If you’re anything like me, your first draft is messy—sentence flow and punctuation might be off, certain word strings don’t make sense, and don’t even get me started on editing while writing a first draft. The words “edit” and “first draft” should not be anywhere near each other while you’re just beginning your creative flow.
However, that phrase—word count— keeps stabbing me in the side, as it does with other writers, perhaps. Some days my word count is in the thousands, and some days, barely in the hundreds.
I read Stephen King’s memoir, On Writing, and among many tidbits of sound advice, he mentioned that he shoots for 1,000 words a day at minimum. I’m no Stephen King—there can only be one, and he does it perfectly. Yet, I recognized this as a challenge—and knowing me and my perfectionistic tendencies—I accepted. After all, who doesn’t want to at least try and emulate Stephen King? I realize some of his advice is 100% personal preference, and some of it is absolute gospel.
So I tried on different pieces of his advice, along with the advice of other writers, only keeping what fit into my own little writing corner. It seemed to be working. Writing intuitively felt right; and if you want more information on writing intuitively click here to read my writing coach, Lauren’s, take on the subject. She’s amazing.

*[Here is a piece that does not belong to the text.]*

compound	space group	method	lattice constant a [Å]	lattice constant b [Å]	lattice constant c [Å]	density [g/cm³]	mean distance to the nearest neighbour [Å]	β of the conventional cell [°]
SbTeSe	C2/m, #12	r2SCAN	14.38	4.218	6.895	5.729	2.643	114.5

Trying on the 1,000 words a day started out rough and I beat myself up over barely making 500, a couple times a week. I thought, I can’t call myself a real writer if I’m not writing everyday and barely breaking 500 words when I do. Then Stephen asked, “Do you need someone to make you a paper badge with the word WRITER on it before you can believe you are one? God, I hope not.” Well how can I call myself a writer, Stephen, with my writing schedule and word count? I felt fucked, in a catch 22, with no lube.
Then I stepped back and remembered some of the conversations Lauren and I have had. Her advice echoed in my head: “INFJs need time to process things. Sometimes it takes a while and although it seems like you’re not actually doing anything, you are. You may not be writing, but your brain is working; it’s in a creative space. You just have to trust it.”
It took me a while to fully grasp what she was telling me. Once I had seen and felt it play out, while in different stages of my own creative process, it all made sense. So what if one day I get 500 and the next day I get 2,500? So fucking what? Maybe the day I got 500, I was interrupted by something. Maybe the day I got 2,500 was a glorious uninterrupted day that most writers dream about. And maybe the day I got no words in was a day I worked; which often leaves me drained, and my head full of other people’s words.
I had to learn (and I’m still learning) how to forgive myself for not meeting this desired word count. The count definitely helps keep me on track, I appreciate it for that reason. But in no way does it measure my self-worth as a writer, and in no way can it measure my healing process. It’s kind of like the dreaded scale on a weight-loss journey—it can’t measure all the steps you take to getting happy and healthy. It can’t measure how you feel.
And honestly, now that I think about it, it’s not really the word count that keeps me going. What keeps me going is how proud I am that I can write through some sordid, past experiences—see patterns within the bigger picture—and deal with my own shit. That’s worth counting—how many times I feel good after writing.
And isn’t that what Stephen King said writing is all about? “Getting up, getting well, getting over, and getting happy?” I believe it was. And that bit of advice, I’ll happily take to my grave.